Victorian socialists make plans

February 29, 2008

The Socialist Alliance held a Victorian state conference in Melbourne on February 3. Around 80 members and supporters discussed how to meet the challenge of global warming and continue the struggle to overturn all anti-union laws, including the much-hated Work Choices legislation, many aspects of which the new federal Labor government plans to retain.

A conference panel on environment issues featured ecologist and anthropologist Hans Baer, Neil Blake from the Port Phillip Eco-Centre and a member of the Blue Wedges anti-dredging coalition, Shaun Murray from Friends of the Earth, and Ben Courtice, a Socialist Alliance union and environmental activist.

Speakers addressed the role of capitalism in creating climate change, the disastrous impact that dredging would have on Port Phillip Bay and the need to build broad, cross-sectoral movements to tackle climate change. Making World Environment Day an important national day of protest was also discussed.

A very passionate debate ensued on how to win over the union movement to support environmental causes, sparked by Victorian Trades Hall Council and the Maritime Union of Australia's support for the dredging of Port Phillip Bay. Blake pointed out that he and other members of the Blue Wedges coalition had spent many hours on the picket line in support of the MUA in 1998 when the MUA was under attack from the Howard government. Socialist Alliance members have committed themselves to campaigning for their unions to take a public position against the dredging.

The conference also included a trade union panel, featuring Tim Gooden, Geelong Trades Hall Council secretary and a member of the Socialist Alliance; Steve Dargavel, state secretary of the Australian Manufacturing Workers Union; Michele O'Neil, the Textile Clothing and Footwear Union's state secretary; and Ralph Edwards, Victorian president of the Construction, Forestry, Mining and Energy Union. Chris Cain, the state secretary of the MUA in Western Australian, and WA MUA organiser Ian Bray also attended the conference.

Speakers argued that the new federal government is continuing to undermine the political role of unionism and that urgent campaigns are needed to fight the range of anti-workers laws that the Rudd government has indicated it will retain.

Gooden explained that the government's proposed legislative framework for industrial relations is based on "employee or individual rights" and not "union rights". If the federal government is successful in implementing this policy, he said, it will result in the curbing union power, possibly to the extent that the concept of registered unions will be rendered obsolete.

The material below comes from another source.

in a box, at the same cutoff. Structures were converged on r²SCAN+rVV10's own forces, to 0.03 eV/Å unless a doubt says otherwise, by our optimiser, in which a learned potential only chooses the next point. Each energy is then a single point with a search for lower electronic states, magnetic ones included. The values in HSE06-D3(BJ), rev-vdW-DF2, RPBE and ωB97M-V are such single points on r²SCAN+rVV10's structures, and not those methods' own minima or saddles. RPBE has no dispersion term, so can put a state that dispersion binds, as it does a large adsorbed molecule, far too high.", "search": "Paths were searched with the potential PET-MAD (PET-MAD-S 1.6, learned from r²SCAN without spin), with D3(BJ) added. From 2 choices of reacting atoms it relaxed 224 poses with the bonds half made, tried to climb from 36 of them to saddles, and drove the bonds from 20 other starts, and found 6 paths, repeats included. A second learned potential made 162 further searches for saddles and relaxed 200 poses of the adsorbed gas. 7 of the lowest paths were then tried in DFT. The record gives one that runs downhill from the gas if there is one, and otherwise the lowest, preferring those without side reactions. Each saddle has a negative curvature in DFT, and was followed down on both sides. A lower path, or another reaction altogether, may exist. Any barrier between the gas and the path's start wasn't searched for in DFT.", "zero_point_terms": "They are harmonic, from the vibrations of 18 atoms at and around the reacting bonds, with all the others held.", "warnings": "The optimiser's points go through the program's interface for dynamics, which can warn of a trajectory's energy whenever the search jumps to an unrelated structure. A real change of electronic state at a given structure shows against its single point, and is then listed as a doubt."}, "known_errors": ["This sort of step hasn't been checked against measurements. Where 19 of our saddles' energies from the gas were set against experiments, mostly for small molecules on silicon and metals, r²SCAN+rVV10 was off by 0.38 eV on average (76% of their mean size), and too low in 18. On the same structures the error was 0.30 eV (59%) in rev-vdW-DF2, 0.28 eV (56%) in RPBE.", "In 97 random steps of this kind, searched with one potential, a second search with twice the tries found a path more than 0.1 eV lower, or one with no barrier, in 16, where barriers averaged 0.9 eV. Three slower ones hadn't ended, and neither search can find a mechanism that wasn't among its routes.", "On our structures, mostly of non-metals, VASP's single points repeated 133 of r²SCAN+rVV10's barriers to 0.008 eV on average (1% of their mean size), and 159 reaction energies to 0.012 eV (1%). A finer k-mesh moved such values by under 0.01 eV on average (under 1%), and by 0.17 eV at most.", "Energies are electronic ones, extrapolated to no smearing, with no zero-point, thermal or entropy terms and no spin–orbit coupling. They hold for this slab and coverage, and the slab's size wasn't varied for this case."], "doubts": ["Some of these results are doubtful; see the notes after them."], "reacting_bonds": {"site_and_mechanism": "at a SiH bonded to three Si", "bonds_to_form": ["Si55–N96", "Hf81–H79"], "bonds_to_break": ["Si55–H79"], "bonds_free_to_break_or_stay": ["Hf81–N96"]}, "outcome": "One saddle was found on the path. The step's largest rise is from the adsorbed complex to the products apart.", "values": [{"quantity": "barrier", "definition": "The energy of the saddle less that of the adsorbed complex. The path itself starts 0.10 eV above the latter, and no barrier between those two was calculated.", "eV": {"r²SCAN+rVV10": 0.96, "HSE06-D3(BJ)": 0.95, "rev-vdW-DF2": 0.92, "RPBE": 1.49, "ωB97M-V": 1.04}, "agreement": "The slab's 4 methods with dispersion span 0.12 eV, or 12% of r²SCAN+rVV10's value.", "zero_point_term_to_add_eV": {"r²SCAN+rVV10": -0.02}}, {"quantity": "saddle's energy from the gas", "definition": "The energy of the saddle less that of the reactants apart. It's negative where the saddle lies below the gas's level.", "eV": {"r²SCAN+rVV10": 0.13, "HSE06-D3(BJ)": -0.06, "rev-vdW-DF2": 0.11, "RPBE": 2.15, "ωB97M-V": 0.03}, "agreement": "The slab's 4 methods with dispersion disagree on the sign, and span 0.19 eV, or 146% of r²SCAN+rVV10's value. RPBE, without dispersion, has the same sign as r²SCAN+rVV10.", "zero_point_term_to_add_eV": {"r²SCAN+rVV10": -0.02}}, {"quantity": "reverse barrier", "definition": "The energy of the saddle less that of the path's end.", "eV": {"r²SCAN+rVV10": 0.54, "HSE06-D3(BJ)": 0.61, "rev-vdW-DF2": 0.48, "RPBE": 0.17, "ωB97M-V": 0.8}, "agreement": "The slab's 4 methods with dispersion span 0.32 eV, or 59% of r²SCAN+rVV10's value.", "zero_point_term_to_add_eV": {"r²SCAN+rVV10": -0.04}}, {"quantity": "largest rise", "definition": "Each method's own largest rise from one state to a later one, between the reactants and the products, among the states that it calculated. In r²SCAN+rVV10 it's from the adsorbed complex to the products apart.", "eV": {"r²SCAN+rVV10": 1.27, "HSE06-D3(BJ)": 1.34, "rev-vdW-DF2": 1.2, "RPBE": 2.15, "ωB97M-V": 1.32}, "agreement": "The slab's 4 methods with dispersion span 0.14 eV, or 11% of r²SCAN+rVV10's value.", "zero_point_term_to_add_eV": {"r²SCAN+rVV10": -0.02}}, {"quantity": "adsorption energy", "definition": "The energy of the adsorbed complex less that of the reactants apart. It's negative where the gas binds, before it reacts. Only places near the reacting sites were searched.", "eV": {"r²SCAN+rVV10": -0.83, "HSE06-D3(BJ)": -1.01, "rev-vdW-DF2": -0.81, "RPBE": 0.66, "ωB97M-V": -1.01}, "agreement": "The slab's 4 methods with dispersion agree on the sign, and span 0.20 eV, or 24% of r²SCAN+rVV10's value. RPBE, without dispersion, has the opposite sign to r²SCAN+rVV10.", "zero_point_term_to_add_eV": {"r²SCAN+rVV10": 0.01}}, {"quantity": "reaction energy", "definition": "The energy of the products apart less that of the reactants apart. It's negative where the step releases energy. The surface after was relaxed from this path's end, and may not be in its lowest form.", "eV": {"r²SCAN+rVV10": 0.43, "HSE06-D3(BJ)": 0.33, "rev-vdW-DF2": 0.4, "RPBE": 0.68, "ωB97M-V": 0.31}, "agreement": "The slab's 4 methods with dispersion agree on the sign, and span 0.12 eV, or 28% of r²SCAN+rVV10's value. RPBE, without dispersion, has the same sign as r²SCAN+rVV10.", "zero_point_term_to_add_eV": {"r²SCAN+rVV10": -0.01}}, {"quantity": "reaction energy before anything leaves", "definition": "The energy of the path's end less that of the reactants apart.", "eV": {"r²SCAN+rVV10": -0.42, "HSE06-D3(BJ)": -0.67, 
clusters or precipitates. The higher concentrations may be far more than the crystal can dissolve.", "A charged defect comes with free carriers or with other defects that balance its charge, and their own scattering is left out, as is any heat that carriers conduct. For a shallow dopant, the free carriers can scatter more than the dopant does.", "The charge's pull on the ions is included only within the supercell. In 16 tests in r²SCAN, carrying it on to 11 Å by Coulomb's law typically raised the added resistivity by about 10% (from −4 to +21%), so it's probably a little low here, unless other charges screen that pull. The rates at the lowest frequencies typically rose by half, and at most nearly threefold, while some others fell. So a weak peak in the rates can come from that cut-off.", "Spin–orbit coupling is left out.", "In r²SCAN, the added resistivity at 1e20 per cm³ changes by 0.59% on the coarser mesh of wavevectors, by relaxation times, and by 3.6% if the second neighbours' own force constants come from the strain alone.", "The pure crystal's own force constants and scattering rates were calculated once beforehand, in 94 core-hours, which the runs below leave out.", "VASP prints its BRMIX warning once in a charged cell's first, rough run, since that starts from neutral atoms' density. That one is harmless."]}, "run_times": ["r²SCAN relaxation in VASP, 2 runs (64 to 216 atoms): 454 to 757 s each on 32 vCPUs (AMD EPYC).", "r²SCAN relaxation in VASP (64 atoms): 85 s on 16 vCPUs (AMD EPYC).", "r²SCAN force constants in VASP (64 atoms): 911 s on 16 vCPUs (AMD EPYC).", "the change in the force constants, and the supercell's stability, 4 runs: 2 to 3 s each on 4 vCPUs (AMD EPYC, Intel Xeon).", "r²SCAN force constants in VASP, 2 runs (216 atoms): 1,069 to 1,438 s each on 32 vCPUs (AMD EPYC, Intel Xeon).", "the T-matrix, and the Boltzmann equation in phono3py, 3 runs: 269 to 343 s each on 16 vCPUs (AMD EPYC, Intel Xeon).", "HSE06 relaxation in VASP (64 atoms): 367 s on 16 vCPUs (Intel Xeon).", "HSE06 force constants in VASP (64 atoms): 1,325 s on 16 vCPUs (AMD EPYC).", "PBEsol relaxation in VASP (64 atoms): 50 s on 16 vCPUs (Intel Xeon).", "PBEsol force constants in VASP (64 atoms): 162 s on 16 vCPUs (AMD EPYC)."]}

Dargavel called for industry-wide bargaining ("pattern bargaining") instead of enterprise (workplace-based) bargaining, pointing out that the enterprise bargaining system breaks down union members' consciousness of solidarity. He said that a union's strength is across an industry, not just in a single factory or workplace.

Panel participants also highlighted the importance of campaigning for International Labor Organisation convention rights, such as the right to strike, the right for union organisers to enter workplaces and to organise on the job, and the need to get rid of the draconian Australian Building and Construction Commission.

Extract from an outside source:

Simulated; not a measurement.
{"formula": "Fe2TaGe", "space_group": "Fm-3m", "property": "orbital make-up of the electronic states", "method": {"name": "r²SCAN, with Löwdin's projections of the states", "program": "our DFT code", "known_error": "In our tests on 61 crystals, our DFT code and VASP agreed within 0.05 eV on a centre and 1 point on a share nine times in ten, but another choice of orbitals often changes a share by 10 to 60% of itself, and typically moves a centre by 0.1 eV, or by 0.3 for an early metal's d and 0.7 for a metal's p."}, "notes": ["Our DFT code projects the states on free atoms' orbitals, made orthogonal by Löwdin's method, and our own script averages over energy, so counts and shares are approximate.", "A shell's centre is the mean energy of the middle 80% of its filled states, over all its element's atoms, and its marks are the means around their 10% and 90% points. Its count includes its share of the bonds, so a formally empty shell has one too.", "Energies are from the Fermi level, and states are counted down to −12 eV, or −17 for Ta 5d, Ge 4s and Ge 4p. A shell may have gaps between its marks, so its centre is a mean and needn't be a level. Weight in a distant band can pull a mark far out, and the centre too.", "Densities of states are of both spins, and are converged to about 5%, except beside narrow peaks and in dips. Those at the Fermi level are averaged over about 0.1 eV, so beside a steep edge they take in its tail.", "The rest of the states lies in shells that aren't named, such as most elements' outer s, or in no orbital, as between the atoms. Most metals' empty p shells aren't projected on, so their neighbours' counts and shares take in part of that weight.", "These states are calculated without spin–orbit coupling, which would split Ta 5d.", "The remaining notes are on the crystal's structure and ground state.", "r²SCAN puts the magnetic metals Cr, Fe and Co too low in energy beside many of their compounds, so one that has been made can seem unstable, most of all where that element is among its competing phases.", "r²SCAN can give a metal moments that are too large, or that the real one lacks, and can choose the wrong order."], "caution": "The crystal's structure or ground state is in some doubt; see the notes after the results.", "structure": {"cell": {"a": 5.929}, "sites": [["Fe", "8c", 0.25, 0.25, 0.25], ["Ta", "4a", 0, 0, 0], ["Ge", "4b", 0.5, 0.5, 0.5]], "relaxed_in": "r²SCAN", "starting_structure": "a calculated one from the Open Quantum Materials Database"}, "values": {"filled_shells": {"Fe 3d": {"electrons_per_atom": 7.0, "centre_eV": -2.22, "lower_mark_eV": -4.3, "upper_mark_eV": -0.8}, "Ta 5d": {"electrons_per_atom": 4.1, "centre_eV": -3.34, "lower_mark_eV": -6.6, "upper_mark_eV": -1.5}, "Ge 4s": {"electrons_per_atom": 1.3, "centre_eV": -10.51, "lower_mark_eV": -11.5, "upper_mark_eV": -6.7}, "Ge 4p": {"electrons_per_atom": 3.1, "centre_eV": -4.85, "lower_mark_eV": -6.8, "upper_mark_eV": -2.2}}, "states_at_the_fermi_level_per_eV_per_atom": 0.26, "mean_states_per_eV_per_atom_in_ranges_from_the_fermi_level": {"−1.5 to 0 eV": 0.94, "−0.3 to 0 eV": 0.28, "0 to 0.3 eV": 0.3, "0 to 1.5 eV": 0.47}, "shares_at_the_fermi_level_percent": {"Fe 3d": 68, "Ta 5d": 12, "Ge 4p": 10, "Ge 4s": 1, "the rest": 9}, "states_at_the_fermi_level_per_eV_per_atom_of_its_element": {"Fe 3d": 0.36, "Ta 5d": 0.13, "Ge 4s": 0.009, "Ge 4p": 0.1}}, "ground_state": {"method": "r²SCAN", "program": "our DFT code", "energy_above_hull_meV_per_atom": 108, "magnetic_order": "antiferromagnetic"}, "notes_on_the_results": {"notes": ["Within 1.5 eV of the Fermi level the density of states, per eV and atom and averaged over about 0.1 eV, is highest (2.08) at −1.30 eV. It stays above half of that from −1.78 to −0.78 eV, which reaches beyond those 1.5 eV. Within 1.5 eV of the Fermi level it is lowest (0.25) at −0.05 eV.", "The remaining notes are on the crystal's structure and ground state.", "In its magnetic order, a distortion strains the crystal by up to 2.7%, which is averaged out in the structure that is given."]}, "run_times": {"this_property": ["Our DFT code, r²SCAN single point with density of states (8 atoms, 486 k-points, 3,072-point k-mesh for the density of states, spin-polarised): 35 s on 16 vCPUs (AMD EPYC)."]}}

O'Neil strongly emphasized the need for the grassroots "Union Solidarity" group to continue supporting unions.

The conference also assessed the 2007 federal election and Socialist Alliance's general political campaigning work. A resolution session set a basic framework for action in 2008, passing motions on environmental, anti-war, trade union and Indigenous rights work in the coming period.

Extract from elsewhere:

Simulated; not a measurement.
{"material": "amorphous Ga₀.₆Ti₀.₄O₁.₇ on monolayer WSe₂", "family": "amorphous insulators on monolayer channels", "design": {"channel": "WSe2", "host": "Ga", "guest": "Ti", "share": 0.4, "nitrogen": 0}, "what": "one periodic stack of amorphous Ga₀.₆Ti₀.₄O₁.₇ and monolayer WSe₂, with two interfaces", "formula": "Ga30Ti20W12H8O89Se24", "method": "A stack is periodic, with one perfect trigonal prismatic sheet of 12 formula units between the two faces of a film of the insulator. The film was melted and quenched alone by the learned potential PET-MAD, with every mass set to 25 u, and four hydrogens on each face, which extra anions balance (two H₂O in an oxide). Restraints kept it within 21 Å, the anions apart, and each hydrogen on an anion near its face. That potential, with D3's dispersion, laid the sheet on the film and set the stack's height. Then r²SCAN+rVV10 relaxed its atoms for up to about eight steps at Γ, and r²SCAN at one other k-point lined up the sheet and the film's middle by the potentials at their atoms. The insulator's edges are medians over 6 cells of the glass alone, which PET-MAD quenched and r²SCAN relaxed. They are from PBE0 with 1/ε∞ of exact exchange, in one snapshot of PET-MAD's zero-point and 300 K vibrations. The sheet is cut from the 2H crystal, as r²SCAN+rVV10 relaxes that. Its edges are the free sheet's in HSE06, each moved as spin–orbit coupling moves r²SCAN's. The code is our DFT code, but for the crystal, the spin–orbit shifts and the glass's ε∞, which are VASP's.", "check_against_measurements": {"summary": "This method failed its check, against 20 barriers for holes by photoemission on MoS₂ and WS₂ of one or more layers. A change of insulator was 1.31 eV off (root mean square), where 0.5 was allowed and predicting no change gives 1.28. The values were 1.0 eV off, and the worst, one each of TiO₂ and ZnO, 2.5 eV. Three changes of channel on silica were 0.95 eV off, against 0.57. Six conduction edges by internal photoemission were from 0.4 eV too low to 1.4 eV too high. These figures are from before hydrogen was tethered to the anions in the melt. The channel's gap, which the barrier for electrons subtracts, is unchecked, as are the density, the permittivity and the bonds.", "properties": {}}, "caveats": ["The barriers rest on the dipoles of the film's faces, which the potential and the assumed amount of hydrogen set, and the standard errors leave that out. The potential feels no long-range field, and nothing keeps a film unpolarised. So a stack's barriers are for the film's middle, between faces whose own can differ by 2 eV. An insulator that is grown on a sheet may meet it quite differently, and its screening of the sheet's gap isn't included.", "A stack has a gap if r²SCAN gives it over 0.3 eV at its one k-point. The others are averaged in, and the mean is unsound if they are the majority.", "By our own rule, a cell is partly crystallised if its cations' strongest Bragg peak is over half a perfect crystal's. Glassy ones have 0.15 to 0.4 of it, and some lie between.", "The hybrid's gaps of these glasses can miss those of real films by about 2 eV either way. Silica's is 9.9 eV against a measured 8.9 (Afanas'ev and Stesmans, 2000).", "The quick quench leaves defects in some films, such as molecules of water, or silicon with under four anions."], "this_stack": {"electron_barrier_ev": 0.17, "hole_barrier_ev": 3.633, "r2scan_gap_at_one_k_point_ev": 1.217}, "mean_of_all_stacks": {"electron_barrier_ev": 0.249, "hole_barrier_ev": 3.554, "percent_with_a_gap": 100.0}, "partly_crystallised": false, "strongest_bragg_peak_of_the_cations": 0.205, 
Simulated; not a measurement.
{"material": "Fd-3m TiW(111) [bcc (111)] on P6₃22 BaAl₂O₄(0001)", "family": "metals on semiconductors and insulators", "design": {"substrate": "BaAl2O4", "film": "TiW", "fit": 1}, "method": "One abrupt interface between two stoichiometric slabs in vacuum, at 0 K, with the film strained to the substrate. Indices are on the axes of each space group's standard setting. Each crystal was relaxed beforehand in r²SCAN+rVV10 in VASP. The learned potential PET-MAD ranked its faces and endings, and with D3 chose the arrangement, and but for magnetic metals and some other magnets set the film's thinning and inner displacements and each slab's far face, which DFT holds as they are. r²SCAN+rVV10 in our DFT code (PAW, 480 eV, dipole correction) relaxed up to 6 Å on each side of the interface, and the same atoms of each slab alone, for up to three pairs of endings. The values are those of the pair with the highest work of separation less the cost of its two cuts, which is the potential's less what the bare slabs gain in DFT. Band edges are those of the unstrained bulk crystals in HSE06, plus any spin–orbit shift from r²SCAN in VASP, lined up by the atoms' potentials in each slab's middle, and followed to the interface along any field there.", "check_against_measurements": {"summary": "The barriers were compared with published measurements on 249 pairs, whatever face was measured and with a pair's two barriers related by its measured gap, and were 0.45 eV off for electrons and 0.53 for holes (root mean square), with the largest misses on wide gaps. Their differences between two substrates under one metal beat predicting none, though for electrons only narrowly without the gaps of over 5 eV, but those between two metals on one substrate didn't: they were 0.44 eV off against 0.38, though 70% of those measured at 0.2 eV or more had the right sign. The works were compared with those of 62 pairs, mostly from liquid drops on ceramics or glass and then raised by 28% (the median by which the solid metals' calculated surface energies exceed their liquids' measured surface tensions), and were 0.76 J/m² too high on average, most of all on nitrides, SiC and diamond, and their differences were worse than predicting none (1.04 against 0.54 J/m²). The dipole is unchecked. Where two metals' barriers were calculated to differ by 0.65 eV or more, the measured difference was typically a third of that, so a ranking of metals is the calculation's, and may not hold in real contacts. The 25 electron barriers that were calculated at 0.6 eV or less, with 1.5 eV or more for holes, were 0.5 eV too low on average. About a fifth of the library was added after this comparison: most of its magnets, ordered alloys and semimetals, every crystal of over 24 atoms, and those with Pr, Nd or a noble gas. Eleven electron barriers with those metals, seven of them Cr's, were then 0.77 eV off, or 0.43 without Cr on BN, which was 2.2 eV too low. Three more were stopped unfinished.", "properties": {"electron barrier": {"bar": "missed, with an error in a change of substrate of 0.63 eV, against a bar of 0.40 and 1.31 for predicting no change", "least_change_taken_as_resolved": "0.65 eV"}, "hole barrier": {"bar": "missed, with an error in a change of substrate of 0.80 eV, against a bar of 0.40 and 1.71 for predicting no change", "least_change_taken_as_resolved": "0.8 eV"}}, "failed": {"a barrier's change between two metals on one substrate": "an error of 0.44 eV, against a bar of 0.40 and 0.38 for predicting no change", "work of separation": "an error in a change of 1.04 J/m², against a bar of 0.45 and 0.54 for predicting no change"}}, "known_limit": "Against measurements of liquid metals on crystals with a gap, this method's works of separation did worse than predicting no change. They are those of ideal, clean faces, and can be many times the measured ones, above all on diamond, SiC and nitrides.", "warnings": ["Under this face, TiW's ordered cell has planes with unlike shares of Ti and W, where a random alloy's are alike. So its bare levels and the values belong to this ordering and ending, and needn't be the alloy's.", "TiW is a small ordered cell, which stands for a crystal whose mixed atoms are usually disordered.", "Nothing tests how far the two crystals would react in time, or whether this interface could be grown. Other faces, endings or oxygen contents can give very different values."], "caution": "Some of these results are doubtful; see the notes after them.", "substrate": {"formula": "BaAl2O4", "space_group": "P6_322", "lattice_lengths_A": [5.183, 5.183, 8.867], "face": "(0001)", "cells_in_the_ending": 1, "outer_planes_before_relaxing": "Al, O₃ at 0.5 Å, Al at 1.0 Å, BaO at 2.7 Å", "on_the_relaxed_bare_face": "each element's outermost atom lies at a depth of 0.0 Å for Al, 0.2 Å for O and 2.4 Å for Ba", "hse06_gap_eV": 5.63, "r2scan_rvv10_gap_without_spin_orbit_coupling_eV": 4.43, "spin_orbit_coupling_included": true, "bare_ionisation_energy_eV": 7.17, "bare_electron_affinity_eV": 1.54}, "film": {"formula": "TiW", "space_group": "Fd-3m", "lattice_lengths_A": [6.341, 6.341, 6.341], "face": "(111)", "cells_in_the_ending": 1, "outer_planes_before_relaxing": "Ti, Ti at 0.9 Å, W at 1.8 Å, W at 2.7 Å", "on_the_relaxed_bare_face": "each element's outermost atom lies at a depth of 0.0 Å for Ti and 1.7 Å for W", "note": "The lattice lengths are the unstrained crystal's, and the bare levels the strained film's.", "bare_work_function_eV": 3.34}, "fit": "4 cells of TiW(111) on 3 of BaAl₂O₄(0001), with [01-1] along [1-100], in 69.8 Å² and 169 atoms; the film is strained by +0.1% and +0.1% in the plane and −0.1% along its normal", "values": {"electron_barrier_eV": 0.81, "hole_barrier_eV": 4.83, "work_of_separation_J_per_m2": 2.65, "shortest_distance_across_A": 1.97, "interface_dipole_eV": 1.0}, "standard_errors": {"work_of_separation_J_per_m2": 0.17, "interface_dipole_eV": 0.05, "shortest_distance_across_A": 0.01}, "definitions": {"electron_barrier_eV": "The substrate's conduction edge less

Members of the alliance voted to oppose the construction of a desalination plant at Wonthaggi, the dredging of Port Phillip Bay and the construction of a pipeline to bring water from the water-starved Goulburn Valley to Melbourne. These projects have been rammed through by Premier John Brumby's state Labor government in the face of community opposition.

The Socialist Alliance resolved to link up with the community campaigns against these projects and do whatever it can to build support for them.

It was also decided that the alliance will participate in local council elections at the end of the year. The conference elected a new state executive and working group conveners, and Sue Bolton was elected as the Socialist Alliance's state convener.